The small fragile islands of the Pacific are in the front line when it comes to climate change issues. Over the past year, MMUK has been actively working to promote research from this country which we hope will be of real benefit to the people of Solomon Islands and Vanuatu.
Last June, Adam Bobette, a research student from Selwyn College, Cambridge, was in Solomon Islands setting up a research project, working alongside church people in the villages, to collect data on the impacts of climate change, including sea levels and coastal erosion. MMUK contributed to his funding and his work was warmly welcomed by the Church of Melanesia. The methodology is very simple and it is hoped that with accurate record keeping over many years, an accurate picture will emerge which will provide conclusive evidence of what is happening to the islands of the western Pacific as a result of climate change. Adam will re-visit the Solomons later this year to check on the progress of this project.
Katie Drew has also been working with members of Southampton University’s engineering, geography and oceanography departments who are involved in climate change research in the western Pacific under the direction of Professors Robert Nicholls, David Sear and Dr Ivan Haigh. One of their research students, Marie Schlenker, will be travelling to the Solomons later this year, to pursue research into the changing pattern of coastal margins, going back over thirty years. She will also be visiting schools to talk about climate change research. David Sear has been collecting core samples from the bottom of lakes, which provide the history of weather patterns and volcanic activity over the last 2000 years. Robert Nicholls and Ivan Haigh has been examining rates of sea level rise over the 20th and early part of the 21st century, and changes in the frequency and magnitude of coastal flooding.
The research so far shows oscillations in climate over many years and a much more complex pattern of change than was previously thought. The El Niňo effect causes rising and falling of water temperature in the Pacific Ocean. When the temperature rises, cyclone activity increases in frequency and intensity. While sea levels are undoubtedly rising, most of the damage is caused by storm surge events.

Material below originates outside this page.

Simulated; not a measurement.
{"formula": "Ta3Mo", "space_group": "Cmmm", "property": "electric field gradients and quadrupole couplings", "method": {"name": "r²SCAN", "program": "dft", "known_error": "In our tests on 74 crystals, 83 quadrupole couplings of various elements lay typically 10% from the measured ones, and within 25% four times in five, though small ones can be far off."}, "notes": ["The gradients are for atoms at rest. Vzz is the tensor's principal value of largest size. A coupling is the size of eQVzz/h, for the isotope's tabulated quadrupole moment Q (Stone, IAEA, INDC(NDS)-0833, 2021). A site's number counts its element's sites in the structure's order.", "Spin–orbit coupling is left out, which can move the gradients at and beside Ta. In our tests it moved some heavy elements' by next to nothing, and Bi's in Bi₂Se₃ by over half."], "caution": "Some of these results are doubtful; see the notes after them.", "values": {"sites": {"Ta1": {"Vzz_1e21_V_per_m2": -3.44, "asymmetry": 0.8, "isotope": "181Ta", "quadrupole_coupling_size_MHz": 264, "highest_NQR_line_MHz": 52.7}, "Ta2": {"Vzz_1e21_V_per_m2": 1.77, "asymmetry": 0.82, "isotope": "181Ta", "quadrupole_coupling_size_MHz": 136, "highest_NQR_line_MHz": 27.0}, "Ta3": {"Vzz_1e21_V_per_m2": 2.91, "asymmetry": 0.7, "isotope": "181Ta", "quadrupole_coupling_size_MHz": 223, "highest_NQR_line_MHz": 45.3}, "Mo": {"Vzz_1e21_V_per_m2": -0.75, "asymmetry": 0.55, "Vzz_axis": "along a", "isotope": "95Mo", "quadrupole_coupling_size_MHz": 0.401, "highest_NQR_line_MHz": 0.114}}}, "structure": {"cell": {"a": 6.586, "b": 12.992, "c": 3.245}, "sites": [["Ta", "4e", 0.25, 0.25, 0], ["Ta", "4g", 0.2358, 0, 0], ["Ta", "4j", 0, 0.379, 0.5], ["Mo", "4j", 0, 0.128, 0.5]], "relaxed_in": "r²SCAN", "starting_structure": "a calculated one from the Alexandria database"}, "ground_state": {"method": "r²SCAN", "program": "dft", "energy_above_hull_meV_per_atom": 30, "magnetic_order": "none"}, "notes_on_the_results": {"notes": ["At Mo, a coarser mesh of k-points changes the gradient by 9%.", "By Löwdin's projections, Mo's d orbitals hold 5.41 electrons, and dxy + dx²−y² − (dxz + dyz)/2 − dz² is +0.01, with z along the axis of Vzz. These counts move charge from anions to cations, so they compare only between sites with like neighbours, and to about 0.03 electron. A positive imbalance makes Vzz more positive, but uneven p orbitals, which aren't counted, often outweigh it.", "At Ta1, Ta2 and Ta3, a coarser mesh of k-points may change the gradient by up to a quarter, or by 0.04 × 10²¹ V/m² where it is small.", "Where the asymmetry is near 1, Vzz's sign and axis say little.", "The remaining notes are on the crystal's structure and ground state.", "Another structure of this formula, one from Alexandria in space group Immm, lies 22 meV per atom below the crystal."]}, "run_times": {"this_property": ["r²SCAN single point with electric field gradients, 2 runs (8 atoms): 17 s (1,320 k-points) and 27 s (3,000 k-points) on 16 vCPUs (Intel Xeon).", "r²SCAN single point (8 atoms, 648 k-points): 26 s on 4 vCPUs (Intel Xeon).", "Together these used 13 vCPU-minutes."]}}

All agree that sea levels and cyclones will become critical over the next few years. Our researchers are also keen to study what can be done to mitigate the effects of climate change. Mangrove swamps and coral reefs are a vital part of the islands’ defences and must be preserved. Unrestricted logging activity unfortunately damages these defences.
So far this year, there has been severe flooding on Guadalcanal, causing devastating damage to food gardens and Cyclone Oma has caused severe damage to the outer eastern islands. MMUK has recently contributed over £1,000 to the church’s disaster fund.
The artificial islands of Malaita and the atolls of the Reef Islands and Ontong Java are most threatened. Walande Village, which once had a population of over 1,000, has been abandoned.
The maximum height of most atolls is six feet above sea level and when there is a storm surge the whole island can be swamped. The underground aquifers which are the only source of drinking water, are compromised and become brackish. This has happened to Ontong Java which has a unique Polynesian culture going back over 1,000 years. The inhabitants are being evacuated and face a very uncertain future.
We are fortunate in this country where the effects of climate change will not be seriously felt for many years. But in the Pacific the effects of global warming are already destroying cultures and communities. MMUK will continue to do all it can to help the people of Melanesia with disaster relief funding, supporting vital research and raising awareness of these issues.